June 26, 2018

Trade, From Outside The Ring

 |  By: Mike Opperman

Dairy farmers are accustomed to not being in control when it comes to milk price. There are things you can do to add more to your milk check like maximizing components, keeping somatic cell counts low and even implementing a risk management plan, but by and large, producers have to take what they can get in terms of milk price.

That’s what makes the ongoing trade issues so tenuous. We all must sit and watch as President Trump and his group of trade negotiators threaten, persuade and largely infuriate world leaders who happen to be the dairy industry’s biggest customers.

It’s no secret that global trade is critically important to the U.S. dairy economy. Production continues to grow and processors are at capacity (page 20), so all of this milk has to go somewhere and shipping it overseas in the form of butter, cheese, powder and other ingredients is the best option.

Exports are on a record pace. In April, exports volumes hit record highs, and that’s coming off record highs in March.

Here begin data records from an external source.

At the r2SCAN level, the (11$\bar{2}$0) Ni1 Si4 Ti1 surface (R$\bar{3}$m) (7.3 Å thick film) shows a density of states within about 0.2 eV of the Fermi level of 0.426 states/eV per atom.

{"compound": "single-layer In₂Se₃ (α-In₂Se₃ prototype)", "system": "-2% equibiaxial strain, uniform 180° polarization switching, no cell relaxation", "method": "PBEsol", "remark": "not checked against measurements; rough", "barrier out of a deeper well on the path [meV per 5-atom cell]": 73}
{"compound": "1L-In₂S₃ (α-In₂Se₃ type)", "system": "-4% equibiaxial strain, uniform 180° polarization switching, no cell relaxation", "method": "r²SCAN+rVV10", "remark": "not checked against measurements; rough", "barrier out of a deeper well on the path [meV per 5-atom cell]": 149}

DFT results

Calculations on Nb2PdS6 (No. 12) with r2SCAN+D3(BJ) yield a mean separation ⟨d⟩ between niobium and its 7 closest neighbors of 2.505 angstrom.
| compound | space group | system | method | mean electron mass [m_e] |
|---|---|---|---|---|
| BSe | P3̄m1, trigonal | two-dimensional (2D) nanosheet, 3 ML | r2SCAN+D4 | 0.33 |
| ZrBrCl | R3m, rhombohedral | two-dimensional (2D) nanosheet, 1-layer slab | HSE06+D3(BJ) | 0.84 |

Calculated properties

## AlBr$_4$Cu (P$\bar{4}$2c, tetragonal)
r2SCAN+rVV10 results
shear modulus: 10 GPa
Young's modulus: 25 GPa

## Sb$_2$ScY(10$\bar{1}$4) (R$\bar{3}$m, rhombohedral), slab: large
r2SCAN results
adsorption energy of H by r2SCAN: 0.80 eV
adsorption energy of CO by r2SCAN: -0.77 eV
adsorption energy of H less that of CO by r2SCAN: 1.57 eV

Formula	Space group	Theory	N(E) within ~0.2 eV of E_F [states/eV per atom]	Average electron speed at the Fermi level [10⁵ m/s]	Hill shear modulus [GPa]	E_VRH [GPa]	C11 [GPa]	C12 [GPa]	experiment
rock-salt ZrN	Fm-3m	RPBE+SOC	0.348	9.793	142.8	357.1	502.5	106.5	shear modulus = 157 GPa (cubic rocksalt), Young's modulus = 510 GPa (fcc), C11 = 471 GPa (295 K, neutron scattering), C12 = 88 GPa (295 K, neutron scattering)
r2SCAN run on SrCaZnP2 (Cmc2_1) (remark: signs depend on the cell's orientation) finished: electrons' part of the Pockels coefficient (r33) = -0.34 pm/V, electrons' part of the Pockels coefficient (r23) = -0.23 pm/V, electrons' part of the Pockels coefficient (r13) = 0.16 pm/V, electrons' part of the Pockels coefficient (r42) = -0.22 pm/V, electrons' part of the Pockels coefficient (r51) = 0.16 pm/V
r2SCAN run on CaSi7N10 (Pc) (remark: signs depend on the cell's orientation) finished: electrons' part of the Pockels coefficient (r33) = 0.04 pm/V, electrons' part of the Pockels coefficient (r13) = 0.29 pm/V, electrons' part of the Pockels coefficient (r53) = 0.07 pm/V, electrons' part of the Pockels coefficient (r23) = -0.07 pm/V, electrons' part of the Pockels coefficient (r11) = 0.26 pm/V, electrons' part of the Pockels coefficient (r51) = 0.29 pm/V
r2SCAN run on CuGa3P2Se2 (P-4m2) (remark: signs depend on the cell's orientation) finished: electrons' part of the Pockels coefficient (r51) = -2.61 pm/V, electrons' part of the Pockels coefficient (r13) = -2.73 pm/V
r2SCAN run on Zr3O3N2 (Cm) (remark: signs depend on the cell's orientation) finished: electrons' part of the Pockels coefficient (r62) = 1.07 pm/V, electrons' part of the Pockels coefficient (r53) = -0.94 pm/V, electrons' part of the Pockels coefficient (r21) = 0.86 pm/V, electrons' part of the Pockels coefficient (r31) = -0.85 pm/V, electrons' part of the Pockels coefficient (r11) = 0.25 pm/V, electrons' part of the Pockels coefficient (r23) = 0.08 pm/V
r2SCAN run on Sc11Nb3O24 (P1) (remark: signs depend on the cell's orientation) finished: electrons' part of the Pockels coefficient (r22) = 0.13 pm/V, electrons' part of the Pockels coefficient (r23) = -0.09 pm/V, electrons' part of the Pockels coefficient (r32) = 0.05 pm/V, electrons' part of the Pockels coefficient (r12) = 0.01 pm/V, electrons' part of the Pockels coefficient (r33) = 0.10 pm/V, electrons' part of the Pockels coefficient (r43) = 0.06 pm/V
r2SCAN run on NaNO2 (Imm2) (remark: signs depend on the cell's orientation) finished: electrons' part of the Pockels coefficient (r23) = -2.21 pm/V, electrons' part of the Pockels coefficient (r42) = -2.85 pm/V, electrons' part of the Pockels coefficient (r33) = -2.28 pm/V, electrons' part of the Pockels coefficient (r51) = -0.64 pm/V, electrons' part of the Pockels coefficient (r13) = -0.73 pm/V
r²SCAN and r²SCAN+rVV10 run on Ag4ZrSe4 (I-42m) (remark: signs depend on the cell's orientation) finished: electrons' part of the Pockels coefficient (r41) = -2.31 pm/V, electrons' part of the Pockels coefficient (r63) = -2.24 pm/V
r²SCAN and r²SCAN+rVV10 run on ZnTe (remark: signs depend on the cell's orientation) finished: electrons' part of the Pockels coefficient (r41) = -3.47 pm/V
r2SCAN run on ZnBeGe2N4 (I-4) (remark: signs depend on the cell's orientation) finished: electrons' part of the Pockels coefficient (r41) = 0.66 pm/V, electrons' part of the Pockels coefficient (r63) = 0.68 pm/V, electrons' part of the Pockels coefficient (r13) = -0.04 pm/V, electrons' part of the Pockels coefficient (r51) = -0.04 pm/V
r2SCAN run on CsAsF4 (P2_1) (remark: signs depend on the cell's orientation) finished: electrons' part of the Pockels coefficient (r22) = 0.30 pm/V, electrons' part of the Pockels coefficient (r43) = 0.31 pm/V, electrons' part of the Pockels coefficient (r12) = -0.04 pm/V, electrons' part of the Pockels coefficient (r32) = 0.31 pm/V, electrons' part of the Pockels coefficient (r41) = 0.00 pm/V, electrons' part of the Pockels coefficient (r63) = -0.02 pm/V
r2SCAN run on AgGa5S8 (P-42m) (remark: signs depend on the cell's orientation) finished: electrons' part of the Pockels coefficient (r41) = 1.65 pm/V, electrons' part of the Pockels coefficient (r63) = 1.65 pm/V
r2SCAN run on InAl2N3 (Cc) (remark: signs depend on the cell's orientation) finished: electrons' part of the Pockels coefficient (r33) = -0.24 pm/V, electrons' part of the Pockels coefficient (r11) = -0.16 pm/V, electrons' part of the Pockels coefficient (r62) = 0.20 pm/V, electrons' part of the Pockels coefficient (r21) = 0.19 pm/V, electrons' part of the Pockels coefficient (r23) = -0.21 pm/V, electrons' part of the Pockels coefficient (r13) = -0.22 pm/V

We exported 18.8% of our milk production, another record and even closer to the U.S. Dairy Export Council goal of 20%. With what seems to be positive momentum on the global trade front, we all are waiting to see what impact the trade banter has on these numbers moving forward.

The initial reaction is that the rhetoric won’t help our markets.

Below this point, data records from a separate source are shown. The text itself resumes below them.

Simulation summary

According to HLE16, the Si(010) surface in P21/m (3.8 Å film with H-terminated surfaces) has an electron affinity (EA) of 3.30 eV.

According to AM05, CsRbRuCl4Br2 in I-4m2 has a magnetic moment of 0.22 μB per atom.

At the HSE06 hybrid DFT level, a neutral Nb-on-Ta antisite in ordered Ta0.5Nb1.5C in Pmn21 (vs. pure elements, 24 atoms/cell) (remark: doubtful: it includes the strain energy of another functional's geometry) shows a formation energy of 0.19 eV.

At the r²SCAN-L level, B-Nb2O5 in C2/c shows a theoretical largest energy gap near the Fermi level of 2.761 eV and a theoretical occupied-unoccupied gap of 2.761 eV. Experiment gives Nb2O5 (U3O8 type) a band gap of 3.3 eV.

According to HSE06 hybrid DFT, a neutral Al vacancy (10-fold site) in EuFe4Al8 in I4/mmm (26-atom cell, from the pure elements) (remark: doubtful: it includes the strain energy of another functional's geometry) has a formation energy of 2.05 eV.

According to MS0, Ge substituting for Sb (site 1 of 3) in In7AlAs5Sb3 in Pm (1 in 6) (remark: doubtful: it includes the strain energy of another functional's geometry) has an energy of substitution of 0.97 eV.

According to PET-OMat-S (machine-learned potential), the CuInS2(100) surface in Pnma (12.8-Å-thick slab) has a surface energy γ of 0.22 J m⁻².

According to DFT (PBEsol), Zn incorporated on the Al sublattice (site 1 of 2) in ordered In0.75Al0.25As in Pm (sublattice concentration 1/4) (remark: doubtful) has an energy of substitution of 0.88 eV.

According to HSE06 hybrid DFT, the (001) surface of CoNi2 in Immm (3.7 Å film) (remark: doubtful: the cells may be in different spin or electronic states, so their differences needn't come from the stated change) has a magnetic moment of 1.28 μB per atom.

According to r2SCAN meta-GGA, Ti3Fe5RuSi3 in Imm2 has a mean atomic volume of 11.6 A^3/atom.

According to DFT (PBEsol), the (010) surface of YbBr2 in Pnnm (10.1 Å film) has a surface energy γ of 0.28 J m⁻².

At the r2SCAN meta-GGA level, Ag incorporated on the Sc sublattice in Sc2C in P-3m1 (x_Ag = 25%) shows a unit-cell parameter a of 3.442 Å, a unit-cell parameter c of 5.047 Å, a ⟨d_NN⟩ (dopant site, 3-fold coordination) of 2.366 Å and a relative change in mean atomic volume of -4.308 %.

At the DFT-LDA level, the SrBe2N2(101) surface in I4/mcm (8.9-Å-thick slab) shows a theoretical smallest direct gap of 1.737 eV.

According to rSCAN, Hf incorporated on the La sublattice in LaPtAs in P-6m2 (sublattice concentration 1/12) (remark: doubtful: it includes the strain energy of another functional's geometry) has an energy of substitution of 2.24 eV.

At the r²SCAN+SOC level, the (001) surface of CrB-type SrGe in Cmcm (6.2 Å film) shows a surface energy γ of 0.74 J m⁻².

According to PET-OMat-S (machine-learned potential), a neutral P vacancy (site 1 of 4) in Al3NP2 in P3m1 (vs. pure elements, 48 atoms/cell) has a formation energy of 2.40 eV.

In early June, Mexico announced significant tariffs on U.S. cheese, in retaliation of the tariffs President Trump placed on steel and aluminum imported from Mexico, the EU and Canada.  “Tariffs on cheese will potentially eliminate the competitive advantage we have in our No. 1 market,” said USDEC president and CEO Tom Vilsack. “That is a legitimate concern.”

Later in June China announced tariffs on a number of agricultural commodities, including a number of dairy products, in retaliation for another set of tariffs imposed by President Trump. Fortunately these tariffs won’t go into effect until July 6 which leaves negotiators time to negotiate.

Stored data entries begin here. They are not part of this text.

Calculated properties

| formula | symmetry | case | method | remark | result | experiment |
|---|---|---|---|---|---|---|
| pyrochlore V2Y2O7 | - | pressure: 3 GPa | HSE06 hybrid DFT | - | maximum local spin moment 1.001 μB | - |
| orthorhombic Ti12CO3N2 | Cmm2, no. 35 | pressure: 2.5 GPa | HSE06 hybrid DFT | - | volume 12 Å³ per atom | - |
| orthorhombic GaInNa2Se4 | Amm2, no. 38 | - | WC | doubtful: it includes the strain energy of another functional's geometry | formation enthalpy -0.8 eV per atom | - |
| rhombohedral trimagnesium dinitride | R-3c, no. 167 | - | r2SCAN meta-GGA | - | lattice parameter a 5.378 angstrom; unit-cell parameter c 14.25 angstrom; calculated density 2.817 g/cc; average distance from each atom to its closest neighbor 2.086 angstrom | Mg3N2 (body-centred cubic, Ia-3): density = 2.71 g/cm³ |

And then there’s Canada. At press time, most experts believed that the U.S. and Canada are close to a deal that would at least spur a new North American Free Trade Agreement. But even that positive news was offset by tweets sent by President Trump that connected the 270% tariff Canada places on some U.S. products to the aforementioned tariffs on steel and aluminum. (page X)

But wait, there’s more.

When I was a kid I used to watch All-Star Wrestling. Nearly every match pitted a villain, with a nasty manager, against a good guy. Inevitably during the match the manager would get into an argument with the referee while, behind his back, the villain had the hero in a headlock, trying to gouge his eyes out.

Over the past few months the EU has been actively pursuing bilateral agreements with our best customers—Canada, Mexico, Japan and others—while we stand in the corner and complain about trade deficits and unfair practices.

So, in the end, what impact will this have on milk prices? Economists predict prices in the low $16’s through the balance of 2018 (page 21). But any change in the trade balance, or supply and demand figures, could add or take away a dollar from that number.